§ Work order 1: List the three full web addresses that appear in the forum thread below, in order of appearance.
§ Work order 2: Which chart does the forum thread say to buy and not print?

§ Selected extract:

-=-=-=-=-

Fuck, Hamamatsu sells a goddamn visible light spectrometer(C12666MA) so you can get the color down with 15 nanometer resolution.
https://www.hamamatsu.com/jp/en/C12666MA.html

Pic related. Honestly I would really like to know why the Japanese think a dimmer needs 15 fucking nanometer wavelength resolution.

You can also get some shitty color sensors from adafruit/the chink copy of adafruit for much cheaper, but 15 NANOMETER WAVELENGTH RESOLUTION!
>>
>>56364109

This is the adafruit, I think?
https://www.adafruit.com/products/1334?gclid=CKX4grf27M4CFYs9gQodvrMAFA

And a calibration pattern would be? http://www.curtpalme.com/images/SMPTE.gif Something like that?
>>
>>56363959
no, sweet child.

this shit's been standardized since 1937.

the key nobody so far has mentioned is that you need a full-spectrum reference light to compliment the sensor. then you can account for metameric error and translate it accurately to human color vision.

>>56364109
15nm is pretty junk, actually. we only see a range of roughly 320nm. the difference between 500nm and 530 is massive.

>>56364559
buy (not print) a macbeth chart.
>>
>>56366229
>full-spectrum reference
could you just buy a 65w 120v bulb to do that or is that something more specialized?

-=-=-=-=-

§ Information given:
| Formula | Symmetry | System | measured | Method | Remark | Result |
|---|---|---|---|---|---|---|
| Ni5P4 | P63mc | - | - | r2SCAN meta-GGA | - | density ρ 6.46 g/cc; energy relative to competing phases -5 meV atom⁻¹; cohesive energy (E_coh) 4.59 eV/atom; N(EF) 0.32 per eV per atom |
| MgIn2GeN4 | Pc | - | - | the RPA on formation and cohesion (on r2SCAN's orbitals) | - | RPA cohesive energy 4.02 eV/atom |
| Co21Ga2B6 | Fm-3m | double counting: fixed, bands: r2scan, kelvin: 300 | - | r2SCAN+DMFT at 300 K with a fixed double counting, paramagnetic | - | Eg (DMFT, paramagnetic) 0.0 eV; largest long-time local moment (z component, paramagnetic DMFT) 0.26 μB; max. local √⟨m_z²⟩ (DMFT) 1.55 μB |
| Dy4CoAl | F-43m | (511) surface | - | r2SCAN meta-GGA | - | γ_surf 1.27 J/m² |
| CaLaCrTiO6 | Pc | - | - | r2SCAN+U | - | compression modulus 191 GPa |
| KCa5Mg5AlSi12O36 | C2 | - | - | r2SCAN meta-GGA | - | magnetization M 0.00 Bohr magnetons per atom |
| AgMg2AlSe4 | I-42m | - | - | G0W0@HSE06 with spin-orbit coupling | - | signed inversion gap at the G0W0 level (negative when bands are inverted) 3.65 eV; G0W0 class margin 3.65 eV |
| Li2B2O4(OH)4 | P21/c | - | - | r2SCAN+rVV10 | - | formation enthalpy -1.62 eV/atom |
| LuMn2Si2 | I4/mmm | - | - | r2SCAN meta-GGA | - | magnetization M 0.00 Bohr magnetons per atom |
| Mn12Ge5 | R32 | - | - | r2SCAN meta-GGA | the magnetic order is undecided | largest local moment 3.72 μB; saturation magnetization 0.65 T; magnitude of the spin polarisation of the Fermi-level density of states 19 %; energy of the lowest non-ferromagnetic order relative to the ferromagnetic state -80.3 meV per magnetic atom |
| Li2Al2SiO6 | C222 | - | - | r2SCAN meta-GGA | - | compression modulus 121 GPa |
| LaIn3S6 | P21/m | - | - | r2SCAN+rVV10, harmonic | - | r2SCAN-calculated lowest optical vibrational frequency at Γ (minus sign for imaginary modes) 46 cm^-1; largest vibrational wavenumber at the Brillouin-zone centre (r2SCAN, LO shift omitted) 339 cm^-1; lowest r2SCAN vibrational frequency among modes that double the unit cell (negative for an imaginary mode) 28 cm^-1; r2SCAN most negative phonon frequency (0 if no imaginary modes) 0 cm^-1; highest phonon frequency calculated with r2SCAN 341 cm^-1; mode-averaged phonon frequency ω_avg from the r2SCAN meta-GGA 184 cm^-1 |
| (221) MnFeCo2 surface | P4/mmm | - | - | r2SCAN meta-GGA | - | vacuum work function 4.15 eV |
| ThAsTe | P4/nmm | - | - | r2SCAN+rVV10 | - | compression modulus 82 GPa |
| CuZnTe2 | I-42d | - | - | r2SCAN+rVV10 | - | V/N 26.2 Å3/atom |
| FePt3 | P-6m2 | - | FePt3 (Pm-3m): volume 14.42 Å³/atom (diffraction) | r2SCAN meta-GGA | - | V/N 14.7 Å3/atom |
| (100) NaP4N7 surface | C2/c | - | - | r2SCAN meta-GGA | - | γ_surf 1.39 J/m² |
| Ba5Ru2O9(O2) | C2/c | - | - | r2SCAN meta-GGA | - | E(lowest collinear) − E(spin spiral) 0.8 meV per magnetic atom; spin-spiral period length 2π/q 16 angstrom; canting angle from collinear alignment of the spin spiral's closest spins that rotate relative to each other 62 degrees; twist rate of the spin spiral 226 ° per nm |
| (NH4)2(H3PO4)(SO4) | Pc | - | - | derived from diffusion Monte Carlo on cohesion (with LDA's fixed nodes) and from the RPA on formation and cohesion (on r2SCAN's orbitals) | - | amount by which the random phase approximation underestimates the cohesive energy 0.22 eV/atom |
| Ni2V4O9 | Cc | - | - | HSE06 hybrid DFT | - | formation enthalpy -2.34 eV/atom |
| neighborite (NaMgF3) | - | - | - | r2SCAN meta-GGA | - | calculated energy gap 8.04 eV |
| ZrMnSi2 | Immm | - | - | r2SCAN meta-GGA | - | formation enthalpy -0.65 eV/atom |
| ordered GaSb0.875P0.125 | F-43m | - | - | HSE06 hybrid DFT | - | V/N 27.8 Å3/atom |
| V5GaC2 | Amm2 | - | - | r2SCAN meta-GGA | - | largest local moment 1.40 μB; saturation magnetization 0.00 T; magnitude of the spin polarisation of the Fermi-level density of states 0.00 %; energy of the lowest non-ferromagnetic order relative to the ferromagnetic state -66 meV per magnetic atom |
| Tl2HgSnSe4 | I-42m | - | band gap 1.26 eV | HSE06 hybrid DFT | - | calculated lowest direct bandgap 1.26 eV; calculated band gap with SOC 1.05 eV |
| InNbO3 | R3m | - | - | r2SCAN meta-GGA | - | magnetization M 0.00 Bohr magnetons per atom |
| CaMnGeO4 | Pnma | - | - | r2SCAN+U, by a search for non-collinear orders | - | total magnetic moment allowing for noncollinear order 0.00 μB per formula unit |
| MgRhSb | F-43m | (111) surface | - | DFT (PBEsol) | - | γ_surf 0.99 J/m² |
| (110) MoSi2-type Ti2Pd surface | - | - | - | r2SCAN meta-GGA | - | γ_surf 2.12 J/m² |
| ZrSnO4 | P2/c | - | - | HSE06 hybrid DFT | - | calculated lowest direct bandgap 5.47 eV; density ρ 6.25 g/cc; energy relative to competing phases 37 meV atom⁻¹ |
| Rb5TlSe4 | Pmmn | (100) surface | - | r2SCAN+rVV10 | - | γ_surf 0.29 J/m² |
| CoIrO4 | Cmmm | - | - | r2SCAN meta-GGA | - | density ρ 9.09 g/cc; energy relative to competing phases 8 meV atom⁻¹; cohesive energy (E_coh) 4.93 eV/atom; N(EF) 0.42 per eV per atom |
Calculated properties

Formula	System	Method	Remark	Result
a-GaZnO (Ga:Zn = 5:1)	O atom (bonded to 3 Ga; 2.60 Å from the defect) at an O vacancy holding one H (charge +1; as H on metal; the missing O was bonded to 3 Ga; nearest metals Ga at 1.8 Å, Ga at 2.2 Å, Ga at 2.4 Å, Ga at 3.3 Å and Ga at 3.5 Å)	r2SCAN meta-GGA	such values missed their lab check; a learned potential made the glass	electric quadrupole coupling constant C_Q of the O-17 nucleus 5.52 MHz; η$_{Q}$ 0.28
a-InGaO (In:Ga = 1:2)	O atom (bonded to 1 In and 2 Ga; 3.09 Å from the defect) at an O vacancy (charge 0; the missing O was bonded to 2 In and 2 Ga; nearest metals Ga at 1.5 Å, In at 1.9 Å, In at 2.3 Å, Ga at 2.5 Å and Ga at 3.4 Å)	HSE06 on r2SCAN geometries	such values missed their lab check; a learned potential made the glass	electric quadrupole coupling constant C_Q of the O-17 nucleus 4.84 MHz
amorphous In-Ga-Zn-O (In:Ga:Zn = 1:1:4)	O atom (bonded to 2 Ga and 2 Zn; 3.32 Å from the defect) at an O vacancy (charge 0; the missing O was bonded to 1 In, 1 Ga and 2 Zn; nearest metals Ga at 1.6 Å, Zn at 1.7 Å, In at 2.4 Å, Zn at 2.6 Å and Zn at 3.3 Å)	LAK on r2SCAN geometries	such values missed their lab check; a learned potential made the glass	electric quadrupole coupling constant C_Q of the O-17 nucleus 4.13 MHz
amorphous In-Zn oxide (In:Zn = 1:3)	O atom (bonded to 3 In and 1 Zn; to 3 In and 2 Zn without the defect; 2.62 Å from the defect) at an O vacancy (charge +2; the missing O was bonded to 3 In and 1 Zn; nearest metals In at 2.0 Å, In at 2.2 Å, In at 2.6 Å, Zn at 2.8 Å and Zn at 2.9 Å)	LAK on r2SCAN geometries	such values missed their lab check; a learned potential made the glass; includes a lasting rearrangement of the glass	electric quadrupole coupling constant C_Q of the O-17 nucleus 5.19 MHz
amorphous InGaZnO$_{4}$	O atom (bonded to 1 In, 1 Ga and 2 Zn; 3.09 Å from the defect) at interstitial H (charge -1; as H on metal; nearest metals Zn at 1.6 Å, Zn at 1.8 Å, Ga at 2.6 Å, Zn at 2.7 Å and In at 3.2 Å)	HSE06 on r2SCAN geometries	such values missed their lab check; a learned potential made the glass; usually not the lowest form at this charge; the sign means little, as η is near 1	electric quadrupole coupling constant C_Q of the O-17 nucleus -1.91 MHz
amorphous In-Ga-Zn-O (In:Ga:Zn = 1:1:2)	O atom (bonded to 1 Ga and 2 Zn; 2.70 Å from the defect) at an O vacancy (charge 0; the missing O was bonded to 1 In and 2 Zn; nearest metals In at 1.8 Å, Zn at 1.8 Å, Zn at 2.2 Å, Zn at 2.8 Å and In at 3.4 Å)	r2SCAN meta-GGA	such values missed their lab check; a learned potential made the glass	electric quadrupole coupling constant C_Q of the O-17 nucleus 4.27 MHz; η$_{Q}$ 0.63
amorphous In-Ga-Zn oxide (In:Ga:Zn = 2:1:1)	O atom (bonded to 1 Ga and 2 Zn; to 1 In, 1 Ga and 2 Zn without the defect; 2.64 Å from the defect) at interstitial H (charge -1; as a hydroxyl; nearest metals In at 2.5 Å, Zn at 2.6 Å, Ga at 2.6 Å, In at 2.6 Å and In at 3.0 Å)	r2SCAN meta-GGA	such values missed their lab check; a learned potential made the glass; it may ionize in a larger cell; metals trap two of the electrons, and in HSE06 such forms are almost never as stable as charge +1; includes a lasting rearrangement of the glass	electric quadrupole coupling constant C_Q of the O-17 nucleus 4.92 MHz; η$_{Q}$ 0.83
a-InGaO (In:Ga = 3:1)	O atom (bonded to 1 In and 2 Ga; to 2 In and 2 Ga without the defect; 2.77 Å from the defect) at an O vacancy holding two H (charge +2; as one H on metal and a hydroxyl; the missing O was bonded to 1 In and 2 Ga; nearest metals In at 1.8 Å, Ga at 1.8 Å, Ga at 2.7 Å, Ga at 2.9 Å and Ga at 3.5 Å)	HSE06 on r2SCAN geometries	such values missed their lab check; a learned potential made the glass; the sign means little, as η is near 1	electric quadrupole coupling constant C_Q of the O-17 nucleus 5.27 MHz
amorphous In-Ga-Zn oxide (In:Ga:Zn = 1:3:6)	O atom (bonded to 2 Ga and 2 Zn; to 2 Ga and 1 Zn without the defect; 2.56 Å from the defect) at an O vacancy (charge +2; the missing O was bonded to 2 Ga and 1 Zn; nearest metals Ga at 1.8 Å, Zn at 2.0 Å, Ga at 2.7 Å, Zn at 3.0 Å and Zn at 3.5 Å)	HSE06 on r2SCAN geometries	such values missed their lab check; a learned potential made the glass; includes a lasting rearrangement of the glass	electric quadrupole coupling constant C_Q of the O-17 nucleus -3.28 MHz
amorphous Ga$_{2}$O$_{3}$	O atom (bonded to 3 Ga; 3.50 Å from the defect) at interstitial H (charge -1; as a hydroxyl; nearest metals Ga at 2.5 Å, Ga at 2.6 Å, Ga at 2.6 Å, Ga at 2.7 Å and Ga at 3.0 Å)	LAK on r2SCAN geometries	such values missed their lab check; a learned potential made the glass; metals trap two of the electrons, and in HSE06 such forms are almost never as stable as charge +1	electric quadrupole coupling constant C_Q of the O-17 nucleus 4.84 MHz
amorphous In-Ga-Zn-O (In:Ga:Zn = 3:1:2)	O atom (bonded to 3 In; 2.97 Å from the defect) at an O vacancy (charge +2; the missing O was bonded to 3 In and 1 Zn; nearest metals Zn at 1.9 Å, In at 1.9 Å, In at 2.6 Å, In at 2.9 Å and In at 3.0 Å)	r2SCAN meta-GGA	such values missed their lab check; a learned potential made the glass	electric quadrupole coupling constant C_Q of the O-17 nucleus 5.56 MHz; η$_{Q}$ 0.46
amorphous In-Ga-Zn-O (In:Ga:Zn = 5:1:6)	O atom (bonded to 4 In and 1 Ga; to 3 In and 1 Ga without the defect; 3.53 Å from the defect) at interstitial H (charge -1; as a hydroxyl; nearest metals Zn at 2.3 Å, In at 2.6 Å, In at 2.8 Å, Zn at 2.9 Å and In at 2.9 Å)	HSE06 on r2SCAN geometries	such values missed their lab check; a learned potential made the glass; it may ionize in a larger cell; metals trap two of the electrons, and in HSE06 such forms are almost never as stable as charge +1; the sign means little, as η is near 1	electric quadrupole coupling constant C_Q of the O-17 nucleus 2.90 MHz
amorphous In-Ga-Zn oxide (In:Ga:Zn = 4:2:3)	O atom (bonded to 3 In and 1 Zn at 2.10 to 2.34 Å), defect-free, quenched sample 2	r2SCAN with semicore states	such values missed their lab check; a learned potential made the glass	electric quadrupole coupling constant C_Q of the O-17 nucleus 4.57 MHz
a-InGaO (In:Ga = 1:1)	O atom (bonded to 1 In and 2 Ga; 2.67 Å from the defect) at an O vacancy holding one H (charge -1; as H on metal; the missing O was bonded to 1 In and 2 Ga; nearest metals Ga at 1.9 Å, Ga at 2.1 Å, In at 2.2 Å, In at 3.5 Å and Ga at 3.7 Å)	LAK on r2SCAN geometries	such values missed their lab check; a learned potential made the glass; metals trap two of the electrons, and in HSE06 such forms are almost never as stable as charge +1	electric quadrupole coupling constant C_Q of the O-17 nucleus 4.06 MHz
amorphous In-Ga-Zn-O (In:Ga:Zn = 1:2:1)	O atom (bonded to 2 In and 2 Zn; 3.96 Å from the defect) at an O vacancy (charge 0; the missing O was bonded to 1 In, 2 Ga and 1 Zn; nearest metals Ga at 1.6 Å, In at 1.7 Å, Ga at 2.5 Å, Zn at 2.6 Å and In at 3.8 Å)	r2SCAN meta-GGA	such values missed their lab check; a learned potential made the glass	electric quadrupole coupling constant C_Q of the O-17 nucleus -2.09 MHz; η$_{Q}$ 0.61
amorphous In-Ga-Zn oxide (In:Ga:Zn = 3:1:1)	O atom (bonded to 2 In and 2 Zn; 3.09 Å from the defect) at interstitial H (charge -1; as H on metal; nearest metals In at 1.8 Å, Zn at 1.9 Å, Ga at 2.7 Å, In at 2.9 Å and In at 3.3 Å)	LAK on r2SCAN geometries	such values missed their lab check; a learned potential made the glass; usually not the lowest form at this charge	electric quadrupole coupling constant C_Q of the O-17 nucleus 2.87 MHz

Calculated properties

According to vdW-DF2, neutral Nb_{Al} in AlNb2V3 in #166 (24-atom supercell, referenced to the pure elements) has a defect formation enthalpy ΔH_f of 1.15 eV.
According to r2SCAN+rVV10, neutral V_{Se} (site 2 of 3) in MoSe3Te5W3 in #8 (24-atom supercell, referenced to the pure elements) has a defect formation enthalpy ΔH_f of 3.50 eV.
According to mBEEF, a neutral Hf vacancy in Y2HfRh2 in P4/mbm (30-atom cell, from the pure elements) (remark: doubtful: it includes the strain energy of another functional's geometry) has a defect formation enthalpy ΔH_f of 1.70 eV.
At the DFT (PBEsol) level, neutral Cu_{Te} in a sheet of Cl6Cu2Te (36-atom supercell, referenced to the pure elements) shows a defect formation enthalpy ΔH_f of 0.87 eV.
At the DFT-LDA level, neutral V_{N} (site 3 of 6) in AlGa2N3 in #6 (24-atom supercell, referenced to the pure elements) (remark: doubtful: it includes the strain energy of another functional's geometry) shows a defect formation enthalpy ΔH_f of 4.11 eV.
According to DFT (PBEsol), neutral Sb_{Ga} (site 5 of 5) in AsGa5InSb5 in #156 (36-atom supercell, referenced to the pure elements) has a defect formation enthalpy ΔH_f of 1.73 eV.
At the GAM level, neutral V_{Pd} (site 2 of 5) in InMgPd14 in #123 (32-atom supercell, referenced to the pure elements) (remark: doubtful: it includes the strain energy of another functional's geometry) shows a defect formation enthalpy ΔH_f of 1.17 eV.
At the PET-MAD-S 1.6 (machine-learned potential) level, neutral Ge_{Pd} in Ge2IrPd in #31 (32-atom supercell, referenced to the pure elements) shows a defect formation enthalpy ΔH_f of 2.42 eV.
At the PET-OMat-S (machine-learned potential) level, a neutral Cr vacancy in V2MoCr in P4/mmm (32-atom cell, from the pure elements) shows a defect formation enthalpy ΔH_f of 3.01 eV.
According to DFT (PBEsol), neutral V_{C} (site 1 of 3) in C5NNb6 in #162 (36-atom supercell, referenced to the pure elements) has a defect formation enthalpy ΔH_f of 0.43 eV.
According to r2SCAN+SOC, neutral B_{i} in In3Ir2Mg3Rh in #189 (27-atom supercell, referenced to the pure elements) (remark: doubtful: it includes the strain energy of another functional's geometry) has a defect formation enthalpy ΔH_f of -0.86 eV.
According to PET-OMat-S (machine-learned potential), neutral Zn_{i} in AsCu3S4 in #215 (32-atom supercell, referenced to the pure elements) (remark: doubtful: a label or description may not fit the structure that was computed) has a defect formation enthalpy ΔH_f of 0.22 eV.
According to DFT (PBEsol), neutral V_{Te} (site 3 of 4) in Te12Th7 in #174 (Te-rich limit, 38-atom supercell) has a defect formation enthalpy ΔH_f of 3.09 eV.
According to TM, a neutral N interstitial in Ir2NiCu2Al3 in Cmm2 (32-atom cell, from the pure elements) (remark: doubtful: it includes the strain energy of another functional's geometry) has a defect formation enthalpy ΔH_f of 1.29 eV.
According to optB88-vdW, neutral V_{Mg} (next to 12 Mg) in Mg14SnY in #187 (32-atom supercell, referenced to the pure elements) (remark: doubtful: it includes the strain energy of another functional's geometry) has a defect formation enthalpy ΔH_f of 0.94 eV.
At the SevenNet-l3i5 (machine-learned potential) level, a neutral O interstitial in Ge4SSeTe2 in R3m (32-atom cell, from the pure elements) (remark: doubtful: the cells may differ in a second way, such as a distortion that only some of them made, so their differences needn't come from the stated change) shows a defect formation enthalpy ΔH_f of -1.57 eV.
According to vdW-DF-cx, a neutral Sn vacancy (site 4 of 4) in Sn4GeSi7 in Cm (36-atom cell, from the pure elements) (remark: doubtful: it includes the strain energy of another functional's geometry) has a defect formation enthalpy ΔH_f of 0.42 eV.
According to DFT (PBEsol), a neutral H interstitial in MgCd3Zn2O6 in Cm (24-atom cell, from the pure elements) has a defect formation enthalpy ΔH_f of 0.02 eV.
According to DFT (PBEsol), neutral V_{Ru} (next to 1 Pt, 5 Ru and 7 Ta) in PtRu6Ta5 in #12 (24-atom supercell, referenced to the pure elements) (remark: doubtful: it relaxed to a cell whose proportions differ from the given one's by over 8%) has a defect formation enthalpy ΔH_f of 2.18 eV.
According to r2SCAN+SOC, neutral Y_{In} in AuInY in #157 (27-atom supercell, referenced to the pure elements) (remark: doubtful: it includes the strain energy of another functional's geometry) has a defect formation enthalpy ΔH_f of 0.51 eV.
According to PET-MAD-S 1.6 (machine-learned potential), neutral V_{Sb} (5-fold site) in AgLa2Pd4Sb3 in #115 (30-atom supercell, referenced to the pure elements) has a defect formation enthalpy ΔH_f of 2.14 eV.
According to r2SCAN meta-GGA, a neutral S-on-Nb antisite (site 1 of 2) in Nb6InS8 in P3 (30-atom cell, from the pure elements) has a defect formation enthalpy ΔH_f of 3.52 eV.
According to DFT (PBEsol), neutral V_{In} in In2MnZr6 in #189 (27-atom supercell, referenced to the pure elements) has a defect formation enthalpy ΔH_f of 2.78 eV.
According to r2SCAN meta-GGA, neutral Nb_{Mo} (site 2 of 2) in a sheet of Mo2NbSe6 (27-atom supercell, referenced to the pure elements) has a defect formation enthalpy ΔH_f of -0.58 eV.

-=-=-=-=-

§ Worked solution 1:
https://www.hamamatsu.com/jp/en/C12666MA.html
https://www.adafruit.com/products/1334?gclid=CKX4grf27M4CFYs9gQodvrMAFA
http://www.curtpalme.com/images/SMPTE.gif

§ Worked solution 2: A macbeth chart.